Sources and media reports painted a portrait of Spanier as a somewhat idiosyncratic character. He’s a magician, pilot, washboard player in a Dixieland band and an elite racquetball player.
But when it came to Penn State, he was very serious, overseeing the creation of academic programs, a celebrated honors college and new infrastructure projects on campus.
As university presidents go, Spanier also had a reputation for being accessible and had a well-known policy of responding to an e-mail from a student within 48 hours. He also made a habit of attending High Holiday services at Hillel and addressing students.
“Everyone respected Graham Spanier. He did really good things for the university,” said Ashley Gold, a 2011 graduate who was active in Hillel, spent her junior year abroad in Israel and is now a reporter for the Reading Eagle.
“Everyone in Hillel knew that Graham Spanier was Jewish. I don’t think the whole college knew.
“The situation has become so complex and so complicated, it’s so upsetting,” she said.
Sources said that when Hillel sought his help, he responded more enthusiastically than they could have imagined.
The Hillel Foundation has had a presence on campus since the 1930s, well before the university population swelled in the postwar years. But since the State College community is so small, Hillel has typically looked to Pittsburgh and Philadelphia for the bulk of its funding. The Jewish Federation of Greater Philadelphia allocated $45,000 for 2011-2012.
By many accounts, the campus Hillel has flourished in recent years. But it still operates without its own building, holding most programs in a student activities center.
Supporters are trying to change that. Last year, Hillel purchased land in a downtown commercial district from Citizens Bank, in part through a donation by alum David Pincus, who is a member of Temple Beth Hillel-Beth El in Wynnewood. Sources said Spanier played a role in making that deal happen.
Now the Penn State Hillel board is undertaking a $12 million capital campaign to erect a 30,000-square-foot building.
“He was very involved, he was very anxious to see it happen,” said Rabbi Neil Cooper of Temple Beth Hillel-Beth El, who has taken a leadership role in the fundraising effort at the request of his congregant, Pincus. “I think that in some ways, he has not been connected Jewishly in his adult life. This brought back to him a certain degree of connection to the Jewish community. He was extremely responsive to whatever we asked him to do,” said Cooper, who said he had been in email contact with Spanier right up until the day he was fired.
Sources also said Spanier had a pro-Israel orientation. He recently led a trip to Israel and regularly met with the consul general in Philadelphia.
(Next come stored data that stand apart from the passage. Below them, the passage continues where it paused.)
Simulation summary

CCC* + C* formation from the star isomer of C4* on the Si-terminated (111) surface of NiSi2, star-C4: three bare carbon atoms around a fourth | harmonic transition-state theory on r2SCAN+rVV10//rev-vdW-DF2 (remark: the same calculation in rev-vdW-DF2 missed its lab check on barriers; the surface itself rearranges; the barrier may be far too high, as the path may not begin at the reactant's lowest pose) | log10 of the forward rate constant in s⁻¹ (200 °C): 7.4 | log10 of the forward rate constant in s⁻¹ (300 °C): 8.6 | log10 of the forward rate constant in s⁻¹ (400 °C): 9.4 | log10 of the backward rate constant in s⁻¹ (300 °C, per site at unit coverages): 2.7
amorphous mixed oxide of indium, gallium and zinc in the atomic proportions 2:1:1, O atom (bonded to 2 In and 1 Ga; 2.81 Å from the defect) at interstitial H (charge +1; as a hydroxyl; nearest metals Ga at 2.5 Å, In at 2.6 Å, In at 2.6 Å, Zn at 2.8 Å and In at 2.9 Å) | LAK on r2SCAN geometries (remark: such values missed their lab check; a learned potential made the glass; the sign means little, as η is near 1) | quadrupole coupling C_Q of ¹⁷O: 2.99 MHz
dinickel silicide in Pnma, #62, freestanding 0.7-nm-thick (001)-oriented thin film, 12 atomic layers, both faces Ni-terminated and cut 0.64 Å above the next Si layer, 300 K, current along [010], by projection on atomic spheres | DFT (r2SCAN) | share of the ballistic conductance (layer 1 from the top, Ni): 12.6 % | share of the ballistic conductance (layer 2 from the top, Si): 1.9 % | share of the ballistic conductance (layer 3 from the top, Ni): 12.3 % | share of the ballistic conductance (layer 4 from the top, Ni): 10.5 % | share of the ballistic conductance (layer 5 from the top, Si): 1.9 % | share of the ballistic conductance (layer 6 from the top, Ni): 10.8 %
amorphous SiO2 with 4.1 OH per nm², methoxo(methyl)bis(methylcyclopentadienyl)hafnium adsorbed on a full inhibitor layer of (dimethylamino)trimethylsilane (bound by SiMe3(NMe2) + H* → SiC3H9* + C2H7N; 2.8 per nm²), 1.45 nm² cell, gas at 10 Pa | transition-state theory on HSE06-D3(BJ)//r2SCAN+rVV10 (remark: not checked against measurements; one patch of a glass that a learned potential made; the slab has a lower form; with estimated vibrations) | log10 of the equilibrium fractional coverage by the intact molecule, ignoring reactions (250 °C): -8.2
gaseous [AlMe2(OMe)]2 | PBE0-D3(BJ) | Al-C distance (centre to ligand): 1.956 Å | Al-O distance (centre to ligand): 1.853 Å | intrinsic atomic orbital charge on the central Al: 1.23 e | Bader charge on the central Al: 2.41 e | distance between the two central atoms: 2.815 Å
the reaction 3 MoCl5(g) + SiCl4(g) + 19/2 H2(g) → Mo3Si(s) + 19 HCl(g) | RPBE//rev-vdW-DF2 (remark: this method missed its lab check, putting depositions too far uphill) | electronic reaction energy: 2.97 eV | reaction free energy with each gas at 1 bar (200 °C): -0.82 eV | reaction free energy with each gas at 1 bar (300 °C): -1.62 eV | reaction free energy with each gas at 1 bar (400 °C): -2.40 eV
isolated system of one neutral chlorine atom and one neutral tantalum atom, lowest electronic state found, head-on collision, by centre-of-mass energy | scalar-relativistic CCSD(T) (remark: not checked against measurements) | distance of closest approach (at 300 eV): 0.822 Å | distance of closest approach (at 1000 eV): 0.586 Å | distance of closest approach (at 3000 eV): 0.4156 Å
an extra Tl atom in organosilicate glass (SiCOH) with two methyl groups to three Si, mean over cells' lowest sites | PBEsol on r2SCAN geometries (remark: not checked against measurements; the glass is a bond-switching model; charge or spin leaves the guest in some cells; inside a band) | transition level above valence band (+2/+1): -1.44 eV
zircon-type ZrSiO4, Cu_i | hybrid DFT (HSE06) (remark: a lower state may be missing; the carriers may be the host's own; this method missed its lab check on levels) | zero phonon line (electron capture at charge +2): 4.31 eV | relaxation energy (electron capture at charge +2): 1.38 eV | mean phonon energy (electron capture at charge +2): 69 meV | classical barrier to nonradiative capture (electron capture at charge +2): 1.56 eV | emission peak if radiative (electron capture at charge +2): 2.93 eV | emission width at 300 K (electron capture at charge +2): 0.78 eV
isolated system of one neutral neon atom and one neutral gold atom, lowest electronic state found | scalar-relativistic r2SCAN | energy of the next electron configuration found above the lowest (0.25 Å apart): 0.65 eV | energy of the next electron configuration found above the lowest (0.3 Å apart): 0.12 eV | energy of the next electron configuration found above the lowest (0.35 Å apart): 0.66 eV | energy of the next electron configuration found above the lowest (0.4 Å apart): 0.34 eV | energy of the next electron configuration found above the lowest (0.6 Å apart): 0.90 eV | energy of the next electron configuration found above the lowest (0.7 Å apart): 0.87 eV
tungsten monocarbide in P-6m2, #187, Cl randomly substituted for C, 2.9 per 100 lattice sites, or 6% of the C sites | DFT (PBEsol) | density: 15.6 g/cm³ | volume change from the perfect crystal with as many sites (uncertain by 0.5 points or more): 2.1 %
AlHBr on the (110) surface of molybdenum | optB88-vdW//rev-vdW-DF2 (remark: the same calculation in rev-vdW-DF2 missed its lab check; a bond is so stretched that an adsorbate may be little more than its pieces; some starts fell apart, so it may be short-lived) | formation energy (against Al(s) and HBr(g)): -2.94 eV
Hacac on Ir(211), Hacac: acetylacetone (enol) | rev-vdW-DF2 (remark: this method missed its lab check on binding energies) | harmonic free energy of adsorption at 10 Pa (200 °C): -0.82 eV | harmonic free energy of adsorption at 10 Pa (300 °C): -0.52 eV | harmonic free energy of adsorption at 10 Pa (400 °C): -0.22 eV
amorphous indium zinc oxide with an atomic In:Zn ratio of 1:5, Zn atom (bonded to 4 O at 1.84 to 2.11 Å), defect-free, quenched sample 2 | DFT (r2SCAN) (remark: such values missed their lab check; a learned potential made the glass; the sign means little, as η is near 1) | quadrupole coupling C_Q of ⁶⁷Zn: -31.2 MHz | field-gradient asymmetry η: 0.94
dissociative electron attachment to gas-phase P(SH) giving SH⁻ and P | B2GP-PLYP-D3(BJ)//ωB97X-D3(BJ) (remark: not checked against measurements; a ground state's spin is unsure) | thermochemical threshold energy at 0 K: 0.48 eV
Hf0.5Zr0.5O2 + 6.25 at.% La (cation basis), orthorhombic Pbca, antipolar, with 1.56% of O sites empty to balance the dopant charge, clamped to the polar phase's (001) plane at -1% biaxial strain, in its own lowest orientation, one quasi-random Hf15Zr15La2O63 cell | DFT (r2SCAN) (remark: not checked against measurements) | energy relative to the polar Pca21 film: -11.7 meV per formula unit
amorphous mixed oxide of indium, gallium and zinc in the atomic proportions 1:1:2, Zn atom (bonded to 4 O at 1.90 to 2.13 Å), defect-free, quenched sample 5 | LAK on r2SCAN geometries (remark: such values missed their lab check; a learned potential made the glass; the sign means little, as η is near 1) | quadrupole coupling C_Q of ⁶⁷Zn: 27.3 MHz
hydrogen-terminated 4H-SiC(0001) surface with one H bonded to each topmost Si, reaction Si-H* + MoO2Cl2 → Si-Cl* + MoHO2Cl, 0.98 nm² cell | r2SCAN+rVV10 (remark: on the hexagonally stacked one of this polytype's two terraces) | Bader charge of the reacting Si atom at the transition state: 2.74 e | Bader charge of the reacting H atom at the transition state: -0.51 e | Bader charge of the reacting Mo atom at the transition state: 2.40 e | Bader charge of the reacting Cl atom at the transition state: -0.61 e
amorphous phase of InGaZnO4 (3 K/ps quench), Zn atom (bonded to 4 O at 1.91 to 2.02 Å), defect-free, quenched sample 4 | LAK on r2SCAN geometries (remark: such values missed their lab check; a learned potential made the glass) | quadrupole coupling C_Q of ⁶⁷Zn: -18.1 MHz
Co single atom + V_S(top) in free-standing 1H-WS2 monolayer, where it lands from above | r2SCAN+rVV10 (remark: this method missed its lab check) | height above the sheet's mid-plane: 1.76 Å
MgCu2 in Fd-3m, #227 | r2SCAN with spin–orbit coupling (remark: not checked against measurements) | ballistic conductance per area (across the (001) plane): 0.913 ×10¹⁵ S/m² | ballistic conductance per area (across the (110) plane): 0.953 ×10¹⁵ S/m² | ballistic conductance per area (across the (111) plane): 0.896 ×10¹⁵ S/m² | ballistic conductance per area (mean over all planes): 0.930 ×10¹⁵ S/m²
aqueous cleavage of the Ge-Si bond of Ge(OSiH3)3-SiH3 (a cluster model of SiGe under its native oxide) by F⁻, 3 further explicit waters, etchant at 1 mol/L, associative path | r2SCAN-D4/SMD//B3LYP-D4 (remark: this method missed its lab check; the change with temperature is unreliable; B3LYP-D4 and ωB97M-V disagree, so the saddle may be misplaced; ωB97M-V's barriers for Ge and SiGe are far above those from measured etch rates) | log10 of the Eyring rate per bond in s⁻¹ (80 °C, 1 mol/L of etchant): -10.6
single Cu atom on unsupported 1H-phase MoTe2 monolayer with one Mo atom removed | r2SCAN+rVV10 (remark: this method missed its lab check) | binding energy (at its deepest site, against the free atom, positive if bound): 4.69 eV | energy relative to bulk Cu (at its deepest site): -0.56 eV | energy relative to an adatom on the pristine sheet (at its deepest site): -2.94 eV
isolated system of one neutral carbon atom and one neutral thallium atom, lowest electronic state found, relative to the separate atoms | scalar-relativistic MP2 (remark: not checked against measurements) | interaction energy (0.6 Å apart): 446.9 eV | interaction energy (0.7 Å apart): 258.0 eV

But not everyone was a fan. In 2006, Spanier figured into a campus controversy surrounding a canceled, pro-Israel art exhibit. The school of visual arts decided to nix a painting exhibit by Elkins Park native Joshua Stulman, who created a series of works depicting anti-Semitism, Islamic fundamentalism and terrorism in Palestinian society.
In 2007, an attorney representing Stulman filed a federal lawsuit naming as defendants two members of the art faculty, as well as Spanier. The suit claimed that Stulman’s First Amendment rights were violated. Now living in New York City, Stulman said the suit reached settlement and he couldn’t discuss the outcome, but he said Spanier had failed to intervene when, Stulman said, he was faced with a clear anti-Israel bias.
“The institutionalized tendency to obscure or simply not report serious allegations at Penn State is systemic. It is my hope that, with the passing of Graham Spanier as head of the university, this will usher in a new era of honesty,” Stulman wrote in an e-mail.
As for Spanier, one question has become the elephant in the room: Did he deserve to go?
“From what I understand, it’s less a matter of this being his fault and more a matter of it being his responsibility,” said Cooper. “He has to take the fall for that. I don’t think anyone is saying that he was involved in any wrongdoing.”
The overwhelming consensus seems to be, whether he deserved to be fired or not, Spanier’s departure is a major blow to the university.
“I know it is a loss for everyone involved because he is a wonderful person who has become a very good leader for Penn State,” said Ostrich, who said he has spoken to Spanier since the fallout but couldn’t go into details.
The rabbi’s immediate focus for now is finding a way to move forward.
“We still have over 5,000 Jewish students on campus with a job to do. This has been a very traumatic event, people are shocked,” said Ostrich, whose congregation numbers 200 families. “The lack of information is putting a good question mark in everybody’s mind. There are a lot of question marks.”